At some point in their career, most everyone in software development has encountered the client who paints a very eloquent picture about their fantabulous idea that’s going to revolutionize the [insert industry vertical here]. However, as time goes on you realize the client is staying at the 60,000-foot level, and while that may make for great conversation, it’s less than ideal for actually developing something. The trick, then, is to get them to climb down into the trenches and define the details before you have to start writing the code.
At Orthogonal, we’ve been involving clients in creating business-driven scenarios to define a feature, i.e., what does ‘create accounts’ really mean. These scenarios walk through the different tasks of a feature and identify the expected behavior and outcome based on the user’s actions. Although they follow a specific format (context, events and outcomes), they are written in plain English that can be understood by all team members.
Given that something has already happened (e.g., user logged in) [context]
When the user does something (e.g., clicks on a button) [event]
Then this is what should happen [outcome]
Very straightforward. Very understandable. And once written, the client must review and sign-off on the scenarios before we begin to code.

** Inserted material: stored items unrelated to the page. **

formula  symmetry  case  functional  result
CaB2O4  Pbcn  (101) surface, ending in half a plane of O over BO, O, BO, 2 Ca, BO, O, BO and 2 O  r2SCAN  out-of-plane displacement of outer oxygen atoms (positive away from the slab centre) -0.42 Å
Ta4AlC3 MAX phase  -  (10-10) face, terminated by Al (out of Ta4Al) over 4 Ta (out of Ta4Al) and 6 C  r2SCAN  out-of-plane displacement of outer aluminum atoms (positive away from the slab centre) -0.11 Å
BaSrTiSe4  P2_1/m  (10-1) face, terminated by Sr over Se  r2SCAN+rVV10  out-of-plane displacement of outer strontium atoms (positive away from the slab centre) -0.26 Å
Mn3Pd5  Cmmm  (110) face, terminated by half a layer of MnPd over Pd  r2SCAN  out-of-plane displacement of outer palladium atoms (positive away from the slab centre) -0.12 Å; out-of-plane displacement of outer manganese atoms (positive away from the slab centre) -0.16 Å
HgCd2S3  Cmc2_1  (010) face, terminated by HgCd2S3 over HgCd2S3  r2SCAN+rVV10  out-of-plane displacement of outer sulfur atoms (positive away from the slab centre) 0.18 Å; out-of-plane displacement of outer mercury atoms (positive away from the slab centre) -0.59 Å; out-of-plane displacement of outer cadmium atoms (positive away from the slab centre) -0.60 Å
Sc3RuZn2  P4/mmm  (101) face, terminated by ScZn over ScRu  r2SCAN  out-of-plane displacement of outer zinc atoms (positive away from the slab centre) 0.12 Å; out-of-plane displacement of outer scandium atoms (positive away from the slab centre) -0.03 Å
KAsO3  P212121  (010) surface, ending in O over O  r2SCAN  out-of-plane displacement of outer oxygen atoms (positive away from the slab centre) -0.31 Å
Ta10Ga6C  P-31m  (10-11) surface, ending in Ta over TaGa  r2SCAN  out-of-plane displacement of outer tantalum atoms (positive away from the slab centre) -0.45 Å
SrZnPF  P4/nmm  (101) surface, ending in Sr over ZnF  r2SCAN  out-of-plane displacement of outer strontium atoms (positive away from the slab centre) -0.19 Å
barium manganese arsenide (BaMn2As2)  I4/mmm  (103) face, terminated by Mn over As  r2SCAN  out-of-plane displacement of outer manganese atoms (positive away from the slab centre) -0.19 Å
CaNi5  P6/mmm  (10-11) face, terminated by half a layer of Ni over Ni and CaNi2  r2SCAN  out-of-plane displacement of outer nickel atoms (positive away from the slab centre) -0.11 Å
BaZn2Sb2  Pnma  (100) surface, ending in Ba over Sb  r2SCAN+rVV10  out-of-plane displacement of outer barium atoms (positive away from the slab centre) -0.55 Å
Pt4Si  P4/nmm  (100) surface, ending in Pt4Si over Pt4Si  r2SCAN  out-of-plane displacement of outer silicon atoms (positive away from the slab centre) 0.05 Å
NiCu  R-3m  (01-12) face, terminated by NiCu over NiCu  r2SCAN  out-of-plane displacement of outer nickel atoms (positive away from the slab centre) -0.16 Å; out-of-plane displacement of outer copper atoms (positive away from the slab centre) -0.04 Å
Rb3BP2  C2/c  (110) face, terminated by RbP over Rb  r2SCAN+rVV10  out-of-plane displacement of outer phosphorus atoms (positive away from the slab centre) -0.32 Å; out-of-plane displacement of outer rubidium atoms (positive away from the slab centre) 0.10 Å
Ni2CuZn3  P4/mmm  (100) surface, ending in half a plane of Zn over Ni2Cu  r2SCAN  out-of-plane displacement of outer zinc atoms (positive away from the slab centre) -0.07 Å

The benefit of this process is that we’re not asking the client to do the impossible (write the nitty gritty details); we’ll take the first pass at bringing the 60,000-foot idea down to the nitty gritty. But, we are asking that the client read the scenarios and approve them as the definition for the feature … or get back to us with improvements/additions and then approve the scenarios. Once approved, though, the scope of the feature is now defined and understood by both the business stakeholder and the development team.
Because writing scenarios is an iterative process and one that must involve the client directly, it does add a bit of up-front time to a project. However, the cost is worth it because the project’s features are fully defined and agreed-upon prior to coding, thereby reducing ambiguity to the developers and allowing the project manager to better manage scope creep. Plus, we now have our acceptance tests for what defines the feature as complete.
Even better, though, is that we’ve found involving the client in creating the details of a feature definition reduces, if not eliminates, the “oh that’s not what I was thinking of” comments come demo time.